TASK STATEMENT: Every entry below should be printed again exactly as it reads.

GIVEN DATA:
----

Crystal  Symmetry  System  Functional  Remark  Result  measured
CdHg2S3  Cmc21  -  DFT (r2SCAN)  -  me* 0.06 m0  -
parkerite-type Ni3Bi2Se2  -  Pt-on-Ni substitution (site 1 of 3), 1 in 12  AM05  -  electronic DOS in a window of about ±0.4 eV centered on the Fermi energy 0.385 states/eV per atom  -
MgZnSiGeP4  I-4, #82  -  DFT-PBEsol  -  harmonic average of the effective mass of holes over crystal directions 0.323 m0; Hill-averaged shear modulus GH 39.73 GPa; VRH Young's modulus 102.2 GPa; elastic stiffness coefficient c11 117.7 GPa; elastic stiffness coefficient c12 58.72 GPa; elastic stiffness coefficient c13 63.13 GPa  -
LaCoPO  -  film, in (100) orientation,, about 10 Å thick, with Y for the outermost La  DFT (r2SCAN)  doubtful  electronic DOS in a window of about ±0.2 eV centered on the Fermi energy 0.267 states/eV per atom  -
orthorhombic AgCNS  -  Se-on-Ag substitution, 1 in 8  AM05  -  M_tot per cell 0.967 μ_B; largest single-site spin moment (m_max) 0.363 μ_B  -
Co4CuPt3Ni6  P1, #1  -  DFT (r2SCAN)  -  ΔEf -0.1 eV per atom  -
orthorhombic BaSi2  -  Fe-on-Si substitution (site 1 of 3), 1 in 32  DFT-PBEsol  -  ΔE_sub 2.9 eV  -
Ca2PbBr6  C2/m, #12  two-dimensional crystal, 2 layers  r2SCAN+D3(BJ)  -  computed direct gap Eg,dir 4.071 eV  -
AlIn4As2Sb3  Cm, #8  -  GW (G0W0@HSE06)  -  computed Eg 0.7 eV  -
(11-20) AlB2-type USi2 surface  -  8.0 Å film  PBEsol+SOC  -  electronic DOS in a window of about ±0.2 eV centered on the Fermi energy 2.060 states/eV per atom  -
Hf4TiCN4  I4/m  neutral N interstitial, 30-atom cell, from the pure elements  r2SCAN+SOC  doubtful: it includes the strain energy of another functional's geometry  defect formation energy 2.9 eV  -
Mo5WAl8  Amm2, #38  -  DFT (r2SCAN)  -  crystallographic density Dx 6.860 g/cc; mean NN distance 2.685 Å; unit-cell edge length a 4.532 Å; lattice parameter b 4.532 Å; unit-cell parameter c 20.73 Å; average distance between W and its 14 nearest neighbours 2.878 Å  -
V5Cr  P6_3/mmc, #194  -  SevenNet-0 (machine-learned potential)  -  elastic stiffness coefficient c44 16.83 GPa; ν (Hill average) 0.426; aggregate compressional wave velocity VP 6.311 km s⁻¹; isotropic aggregate VS 2.268 km s⁻¹; elastic Debye temperature θD 322.8 K  -
N-phase NaNbO3  -  Cd-on-Na substitution, 1 in 8  TPSSh  -  computed widest band gap in the vicinity of the Fermi level 2.733 eV; computed occupied-unoccupied gap 0.000 eV; M_tot per cell 1 μ_B; largest single-site spin moment (m_max) 0.181 μ_B  undoped NaNbO3 (Pbcm): band gap = 3.4 eV (photoconductivity)
Rb2K4SbBi  P-6m2  -  PET-OMat-S (machine-learned potential)  -  K0 10 GPa  -
Ruddlesden-Popper Sr2TiO4  I4/mmm, #139  -  SevenNet-l3i5 (machine-learned potential)  -  mean atomic volume 14 A^3/atom  volume = 13.58 Å³/atom (diffraction)
(100) Pt4Cu5Ge surface  P-1, #2  8.5 Å film  hybrid DFT (HSE06)  doubtful: it includes the strain energy of another functional's geometry  γ_surf 1.7 J m-2  -
Hf2ZrTiTe8  C2/m, #12  two-dimensional crystal, 1 layer  r2SCAN+D3(BJ)  -  cleavage energy Ecl 0.4 J m-2  -
(11-20) K4ZnSb2 surface  R-3m, #166  5.9 Å film  hybrid DFT (HSE06)  -  VBM depth below vacuum 2.7 eV  -
Ga4Al3P7  Imm2  In substituting for Ga (site 2 of 2), 1 in 8  r2SCAN+SOC  -  computed widest band gap in the vicinity of the Fermi level 1.859 eV; computed occupied-unoccupied gap 1.859 eV  -
CdCoOS  -  film, in (100) orientation,, about 11 Å thick (on the ordered crystal's own axes), with Pb for the outermost Cd  hybrid DFT (HSE06)  doubtful: the cells may differ in a second way, such as a distortion that only some of them made, so their differences needn't come from the stated change  computed Eg 1.0 eV  -
(010) BeZnSe2 surface  Pmn2_1, #31  7.6 Å film  r2SCAN+rVV10  -  electron affinity (EA) 2.9 eV  -
YAlGe  I4/mmm  La substituting for Y, 1 in 10  DFT (LDA)  -  electronic DOS in a window of about ±0.4 eV centered on the Fermi energy 0.454 states/eV per atom  -
Pt5PbSi  P4/mmm, #123  Bi-on-Si substitution, 1 in 4  DFT (r2SCAN)  -  electronic DOS in a window of about ±0.4 eV centered on the Fermi energy 0.241 states/eV per atom  -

----

FINISHED EXERCISE:
Crystal  Symmetry  System  Functional  Remark  Result  measured
CdHg2S3  Cmc21  -  DFT (r2SCAN)  -  me* 0.06 m0  -
parkerite-type Ni3Bi2Se2  -  Pt-on-Ni substitution (site 1 of 3), 1 in 12  AM05  -  electronic DOS in a window of about ±0.4 eV centered on the Fermi energy 0.385 states/eV per atom  -
MgZnSiGeP4  I-4, #82  -  DFT-PBEsol  -  harmonic average of the effective mass of holes over crystal directions 0.323 m0; Hill-averaged shear modulus GH 39.73 GPa; VRH Young's modulus 102.2 GPa; elastic stiffness coefficient c11 117.7 GPa; elastic stiffness coefficient c12 58.72 GPa; elastic stiffness coefficient c13 63.13 GPa  -
LaCoPO  -  film, in (100) orientation,, about 10 Å thick, with Y for the outermost La  DFT (r2SCAN)  doubtful  electronic DOS in a window of about ±0.2 eV centered on the Fermi energy 0.267 states/eV per atom  -
orthorhombic AgCNS  -  Se-on-Ag substitution, 1 in 8  AM05  -  M_tot per cell 0.967 μ_B; largest single-site spin moment (m_max) 0.363 μ_B  -
Co4CuPt3Ni6  P1, #1  -  DFT (r2SCAN)  -  ΔEf -0.1 eV per atom  -
orthorhombic BaSi2  -  Fe-on-Si substitution (site 1 of 3), 1 in 32  DFT-PBEsol  -  ΔE_sub 2.9 eV  -
Ca2PbBr6  C2/m, #12  two-dimensional crystal, 2 layers  r2SCAN+D3(BJ)  -  computed direct gap Eg,dir 4.071 eV  -
AlIn4As2Sb3  Cm, #8  -  GW (G0W0@HSE06)  -  computed Eg 0.7 eV  -
(11-20) AlB2-type USi2 surface  -  8.0 Å film  PBEsol+SOC  -  electronic DOS in a window of about ±0.2 eV centered on the Fermi energy 2.060 states/eV per atom  -
Hf4TiCN4  I4/m  neutral N interstitial, 30-atom cell, from the pure elements  r2SCAN+SOC  doubtful: it includes the strain energy of another functional's geometry  defect formation energy 2.9 eV  -
Mo5WAl8  Amm2, #38  -  DFT (r2SCAN)  -  crystallographic density Dx 6.860 g/cc; mean NN distance 2.685 Å; unit-cell edge length a 4.532 Å; lattice parameter b 4.532 Å; unit-cell parameter c 20.73 Å; average distance between W and its 14 nearest neighbours 2.878 Å  -
V5Cr  P6_3/mmc, #194  -  SevenNet-0 (machine-learned potential)  -  elastic stiffness coefficient c44 16.83 GPa; ν (Hill average) 0.426; aggregate compressional wave velocity VP 6.311 km s⁻¹; isotropic aggregate VS 2.268 km s⁻¹; elastic Debye temperature θD 322.8 K  -
N-phase NaNbO3  -  Cd-on-Na substitution, 1 in 8  TPSSh  -  computed widest band gap in the vicinity of the Fermi level 2.733 eV; computed occupied-unoccupied gap 0.000 eV; M_tot per cell 1 μ_B; largest single-site spin moment (m_max) 0.181 μ_B  undoped NaNbO3 (Pbcm): band gap = 3.4 eV (photoconductivity)
Rb2K4SbBi  P-6m2  -  PET-OMat-S (machine-learned potential)  -  K0 10 GPa  -
Ruddlesden-Popper Sr2TiO4  I4/mmm, #139  -  SevenNet-l3i5 (machine-learned potential)  -  mean atomic volume 14 A^3/atom  volume = 13.58 Å³/atom (diffraction)
(100) Pt4Cu5Ge surface  P-1, #2  8.5 Å film  hybrid DFT (HSE06)  doubtful: it includes the strain energy of another functional's geometry  γ_surf 1.7 J m-2  -
Hf2ZrTiTe8  C2/m, #12  two-dimensional crystal, 1 layer  r2SCAN+D3(BJ)  -  cleavage energy Ecl 0.4 J m-2  -
(11-20) K4ZnSb2 surface  R-3m, #166  5.9 Å film  hybrid DFT (HSE06)  -  VBM depth below vacuum 2.7 eV  -
Ga4Al3P7  Imm2  In substituting for Ga (site 2 of 2), 1 in 8  r2SCAN+SOC  -  computed widest band gap in the vicinity of the Fermi level 1.859 eV; computed occupied-unoccupied gap 1.859 eV  -
CdCoOS  -  film, in (100) orientation,, about 11 Å thick (on the ordered crystal's own axes), with Pb for the outermost Cd  hybrid DFT (HSE06)  doubtful: the cells may differ in a second way, such as a distortion that only some of them made, so their differences needn't come from the stated change  computed Eg 1.0 eV  -
(010) BeZnSe2 surface  Pmn2_1, #31  7.6 Å film  r2SCAN+rVV10  -  electron affinity (EA) 2.9 eV  -
YAlGe  I4/mmm  La substituting for Y, 1 in 10  DFT (LDA)  -  electronic DOS in a window of about ±0.4 eV centered on the Fermi energy 0.454 states/eV per atom  -
Pt5PbSi  P4/mmm, #123  Bi-on-Si substitution, 1 in 4  DFT (r2SCAN)  -  electronic DOS in a window of about ±0.4 eV centered on the Fermi energy 0.241 states/eV per atom  -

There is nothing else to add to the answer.